Almost as soon as the figurative switch for the Internet was turned on, mal-intended (even if creative) individuals targeted brand owners for their own personal profit.  The first rendition of this scheme involved the purchase of a domain name that incorporated another’s trademark only to resell the domain to its rightful owner.  This form of cyber-extortion was wildly successful until Congress enacted the Anticybersquatting Consumer Protection Act (“ACPA”) in 1999, which outlawed this exact behavior.

Not to be deterred, these individuals (and now companies) found alternative ways to profit from the brands of others online.  A recent variation involves the purchase of a domain name incorporating another’s trademark in order to house a website there which is populated by pay-per-click advertisements, often associated with products offered under the exploited brand.  The idea is to attract consumers to a website they believe belongs to the brand owner.  Each time a consumer clicks on the link associated with these advertisements, the domain owner (and others) receives revenue.  By assembling domain portfolios with hundreds or thousands of such domains, these individuals can amass a significant sum of money from the number of clicks across all of their websites.  In fact, “domaining” has become a cottage industry.

Louis Vuitton has been at the forefront of enforcing and protecting its valuable brand against these “cybersquatters.”  As the laws catch up with these practices, it provides companies with new weapons to protect their brands.  Since 1999, brand owners have attacked cybersquatting through the ACPA or the Uniform Domain Name Dispute Resolution Policy (“UDRP”).  While the ACPA provides for both injunctive relief (i.e., forfeiture, cancellation, or transfer of the domain name) as well as monetary relief (i.e., actual or statutory damages), it is more costly on the front end because it requires filing a federal lawsuit.  The UDRP, on the other hand, only permits injunctive remedies, but it is generally less costly than filing and pursuing a complaint under the ACPA.  However, neither remedy is typically cost effective when   the brand owner is facing only a single bad actor involving control of a single domain.  Consequently, trademark owners watch the weeds pop up in droves without adequate tools to uproot them.  Moreover, even if they decide to attack a single cybersquatter, they often see two more arise in its place.

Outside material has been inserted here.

ML estimates for possibly hypothetical materials

non-crystalline (ZrO2)0.659(SiO2)0.259(Ta2O5)0.049(La2O3)0.032 | ML-r2SCAN+rVV10 (remark: a learned potential made the glass) | formation energy -3.43 eV/atom
non-crystalline Sb19Te81 (at.%) | ML-r2SCAN+rVV10 (remark: a learned potential made the glass) | formation energy 0.06 eV/atom
amorphous Zr78Ti17B5 | ML-DFT (r2SCAN) (remark: a learned potential made the glass) | formation energy 0.09 eV/atom
non-crystalline Te0.93Si0.07O1.172N0.552 | ML-r2SCAN+rVV10 (remark: a learned potential made the glass) | formation energy -0.87 eV/atom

Fortunately, new strategies to combat the problem continue to emerge.  In Louis Vuitton Malletier S.A. v., S.D., Louis Vuitton successfully borrowed a strategy from the copyright owner’s playbook by seeking to join a multitude of seemingly unrelated defendants (674 to be exact) into a single lawsuit because the defendants were (separately) infringing the company’s trademarks or selling counterfeit Louis Vuitton products at domain names, most of which incorporated its brand.  Rather than picking these bad actors off one at a time, Louis Vuitton was permitted to  uproot a large number of these bad actors in a single setting.  The economies of filing a federal lawsuit become more reasonable when this strategy is employed. 

The court ultimately issued a temporary restraining order barring the defendants from infringing Louis Vuitton’s marks and to transfer their domain names to the company.  Also important, the court required the domain registrars to actively participate in the transfer process and required the privacy services to reveal the true identities and contact information of the unscrupulous domain registrants.  This novel strategy by Louis Vuitton arms brand owners with an effective new weapon in cybersquatting actions.  This strategy could become increasingly important as the new Generic Top Level Domains, scheduled to launch in January 2013, give cybersquatters a potentially unlimited number of new fields to populate.